Problem: Filter the data for "none" and copy matching lines.

Data shown:
______________________________
Hexagonal Mg5Si from first principles

This crystal was derived from Al5Si (P-62m) by replacing Al by Mg.

How was it computed?
Structure relaxed by r2SCAN in our DFT code. Relaxed separately: PBEsol (our DFT code).

Computing times, on virtual CPUs of a shared AMD EPYC server
Method | k-points | One run
r2SCAN (our DFT code) | 9×9×8 | 43 s on 1 CPU
PBEsol (our DFT code) | 9×9×8 | 32 s on 1 CPU
revTPSS (VASP) | 9×9×8 | not given
MS0 (VASP) | 9×9×8 | not given
HSE06 (our DFT code) | 7×7×7 | 40 s on 4 CPUs
One run is the wall time to compute the 6-atom cell from scratch, at fixed geometry with those k-points, plus any analysis of its bands, orbitals and charges, which differs between methods.

The plasma energy is the unscreened one, from the bands' slopes on the Fermi surface, which was sampled on a fine grid of its own, and not on the k-mesh. It is not the plasmon's energy, which is shifted by transitions between bands. Among metals that have been measured, Drude fits to optical data mostly come within 10% of such values for simple and noble metals. They are up to about 40% lower for transition metals and their compounds, and lower still for strongly correlated ones. The mean over directions is a root mean square. The resistivity is only the part that phonons cause in a perfect, ordered crystal, by the Boltzmann equation with harmonic phonons and no thermal expansion. ABINIT's is scaled to our DFT code's PBEsol plasma energy. In tests, half of 74 compounds measured 1.1 to 2 times r2SCAN's value, or 1.2 to 2.1 times PBEsol's, in part from their defects. A quarter measured more, carbides often several times as much, and a few about a third less than was computed. The mean over directions is the inverse of the mean conductivity, and is near a polycrystal's value.

Where are the atoms?
data_Mg5Si
_symmetry_space_group_name_H-M 'P-62m'
_symmetry_Int_Tables_number 189
_cell_length_a 5.306
_cell_length_b 5.306
_cell_length_c 5.088
_cell_angle_alpha 90
_cell_angle_beta 90
_cell_angle_gamma 120
loop_
_atom_site_label
_atom_site_fract_x
_atom_site_fract_y
_atom_site_fract_z
Mg1 0.3333 0.6667 0
Mg2 0 0.3221 0.5
Si1 0 0 0

What is known of its stability?
At 0 K, r2SCAN finds no imaginary vibration in a supercell of 162 atoms. In r2SCAN it is unstable against its elements.

What does the calculation predict?
Formation energy (eV/atom): r2SCAN gives 0.087, PBEsol gives 0.051
Volume per atom (Å³): r2SCAN gives 20.68, PBEsol gives 20.56
Resistivity from phonons at 300 K (mean over directions), in μΩ cm: r2SCAN gives 15.9, PBEsol gives 15.4
Drude plasma energy (mean over directions), in eV: r2SCAN gives 6.01, PBEsol gives 5.99

It has no band gap in r2SCAN, and the states at the Fermi level are mainly Mg p and Mg s. It has none in HSE06 either. In ABINIT, PBEsol gives a resistivity from phonons at 300 K (mean over directions) of 18.1 μΩ cm (while in our DFT code it gives 15.4 μΩ cm).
Mn4Pt2CuAu (C222)

Mn4Pt2CuAu was derived from Mn2PtCu (I-4m2) by replacing 50% of the Cu by Ag in an ordered pattern, then replacing Ag by Au.

Method
We optimised the atoms and lattice with plane-wave r2SCAN in our DFT code, keeping the symmetry. For comparison we relaxed it with the hybrid HSE06 (our DFT code) and PBEsol (our DFT code).

Computing times, on virtual CPUs of a shared AMD EPYC server
Method | k-points | One run
r2SCAN (our DFT code) | 8×8×7 | 2.1 min on 2 CPUs
r2SCAN (GPAW) | 8×8×7 | not given
PBEsol (our DFT code) | 8×8×7 | 2.8 min on 1 CPU
r2SCAN (our DFT code, second run) | 8×8×7 | 2.3 min on 1 CPU
HSE06 (our DFT code) | 7×7×6 | 1.8 min on 12 CPUs
PBEsol+DMFT (w2dynamics) | 8×8×6 | not given
One run is the wall time to compute the 8-atom cell from scratch, at fixed geometry with those k-points, plus any analysis of its bands, orbitals and charges, which differs between methods. DMFT's k-points and times are for primitive cells, which can have fewer atoms, and one run covers its bands and all the iterations of its loop.

r2SCAN tends to overstate a metal's moments. The formation energy's elemental references include antiferromagnetic fcc Mn. HSE06 tends to make a metal's bands too wide and its moments too large, so a GGA is often nearer to measurement. The density of states is a broadened average over interpolated bands, and can be 20% or more from the value at the Fermi level itself. Bulk Mn4Pt2CuAu was computed with one antiparallel order, which can lower its symmetry. At its relaxed geometry under PBEsol, the parallel order ends about 350 meV per magnetic atom higher, and no other order was tried.

Structure
The crystal is orthorhombic (C222). Its primitive cell in extended XYZ format, in Å:
8
Lattice="1.818 -4.5017 0 -4.8544 0.0686 0 0 0 -5.3874" pbc="T T T"
Mn 0 0 -5.373
Mn -1.518 -2.217 -2.708
Mn -2.427 0.034 -1.347
Mn 0.909 -2.251 -4.041
Au -2.427 0.034 -4.041
Cu 0.909 -2.251 -1.347
Pt -1.518 -2.217 -0.084
Pt 0 0 -2.61

Stability
At 0 K, the machine-learned potential SevenNet-l3i5 finds it unstable, with imaginary vibration in a supercell of 64 atoms (down to 56i cm⁻¹).

Properties
Formation energy (eV/atom): r2SCAN gives −0.480, HSE06 gives −0.540, PBEsol gives −0.182
Spin moment per atom (μB): r2SCAN gives 0.01, HSE06 gives 0.02, PBEsol gives 0.03
Volume per atom (Å³): r2SCAN gives 14.63, HSE06 gives 15.32, PBEsol gives 13.71
Density of states at E_F (states/eV per atom): r2SCAN gives 0.36, HSE06 gives 0.30, PBEsol gives 0.40

It has no band gap in r2SCAN. It has none in HSE06 either. Dynamical mean-field theory (PBEsol+DMFT in w2dynamics; U = 9.4 eV and J = 0.98 eV on Cu d; U = 6 eV and J = 0.76 eV on Mn d) describes the paramagnet at 600 K. Such results depend on U and J. The paramagnet is a bad metal, in which d electrons of Mn scatter too strongly to form quasiparticles, so it has no mass enhancement. It has unscreened d moments of up to 3.8 μB.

Crystal record: Rb3TaCO8 (Cm)

Rb3TaCO8 was modelled from Rb3VCO8 (Cm) by replacing V by Ta.

VASP relaxed the cell in HSE06, with PBE PAW potentials (C, O, Rb_sv, Ta_pv), a 520 eV cutoff, Gaussian smearing of 0.02 eV, 25% exact exchange screened at 0.2 1/Å, and energies, forces and stresses corrected to twice the k-points along each axis by r2SCAN's change. A copy was also relaxed with r2SCAN (VASP) and the machine-learned potential PET-MAD-S 1.6.

Computing times, on virtual CPUs of a shared AMD EPYC server
Method | k-points | One run
HSE06 (VASP) | 3×3×3 | 17 min on 16 CPUs
r2SCAN (VASP) | 4×4×5 | 3.8 min on 4 CPUs
SCAN (VASP) | 4×4×5 | 8.3 min on 2 CPUs
mTASK (VASP) | 4×4×5 | 4.7 min on 2 CPUs
DD-r2SCANH (VASP) | 2×2×3 | 4.5 min on 8 CPUs
HSE06+BSE (VASP) | 4×4×5 | 26 min on 16 CPUs
PET-MAD-S 1.6 | n/a | under 1 s on 1 CPU
One run is the wall time to compute the 13-atom cell from scratch, at fixed geometry with those k-points, plus any analysis of its bands, orbitals and charges, which differs between methods. One run of DD-r2SCANH (VASP) leaves out the run for its permittivity. Semilocal runs correct the energies, forces and stresses of HSE06 (VASP) for a coarse k-mesh, and a single run's time leaves them out. The time of a method with +BSE in its name includes its semilocal bands and screening, but not the run whose gap it borrows.

The formation energy's elemental references include diamond-cubic C. The HSE06 k-mesh is coarse, which can put its gap about 0.05 eV off.

Monoclinic, Cm (No. 8), with a = 9.451 Å, b = 9.865 Å, c = 6.071 Å, β = 124.0°
C 2a (0.258, 0, 0.731)
O 2a (0.691, 0, 0.434), 2a (0.359, 0, 0.650), 2a (0.340, 0, 0.993), 2a (0.099, 0, 0.581), 4b (0.212, 0.360, 0.011), 4b (0.075, 0.295, 0.022)
Ta 2a (0.591, 0, 0.083)
Rb 2a (0.987, 0, 0.967), 4b (0.471, 0.216, 0.460)

Ta has 7 O at 1.78 to 2.30 Å; C has 3 O at 1.25 to 1.33 Å.

At 0 K, PET-MAD-S 1.6 finds no imaginary vibration at the zone centre.

Band gap (eV): HSE06 gives 5.79, r2SCAN gives 4.04
Formation energy (eV/atom): HSE06 gives −1.812, r2SCAN gives −1.920
Volume per atom (Å³): HSE06 gives 18.04, r2SCAN gives 17.41, PET-MAD-S 1.6 gives 17.35
Bulk modulus (GPa): PET-MAD-S 1.6 gives 28

The hybrid DD-r2SCANH in the program VASP disagrees on the band gap, giving 8.39 eV. Excitons were added by the Bethe-Salpeter equation (HSE06+BSE, in VASP), on r2SCAN bands moved rigidly to the gap of HSE06. In tests, such excitons' binding energies lay 10 to 90% above those of published calculations. The ions are held still. In a polar crystal their screening weakens the real binding, at times severalfold if it is well under 1 eV. In HSE06+BSE, the lowest direct exciton's binding energy is 3.92 eV. The binding energy counts from the smallest direct gap, and that exciton is dark or weak.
______________________________
Reply to the task:
It has no band gap in r2SCAN, and the states at the Fermi level are mainly Mg p and Mg s. It has none in HSE06 either. In ABINIT, PBEsol gives a resistivity from phonons at 300 K (mean over directions) of 18.1 μΩ cm (while in our DFT code it gives 15.4 μΩ cm).
It has no band gap in r2SCAN. It has none in HSE06 either. Dynamical mean-field theory (PBEsol+DMFT in w2dynamics; U = 9.4 eV and J = 0.98 eV on Cu d; U = 6 eV and J = 0.76 eV on Mn d) describes the paramagnet at 600 K. Such results depend on U and J. The paramagnet is a bad metal, in which d electrons of Mn scatter too strongly to form quasiparticles, so it has no mass enhancement. It has unscreened d moments of up to 3.8 μB.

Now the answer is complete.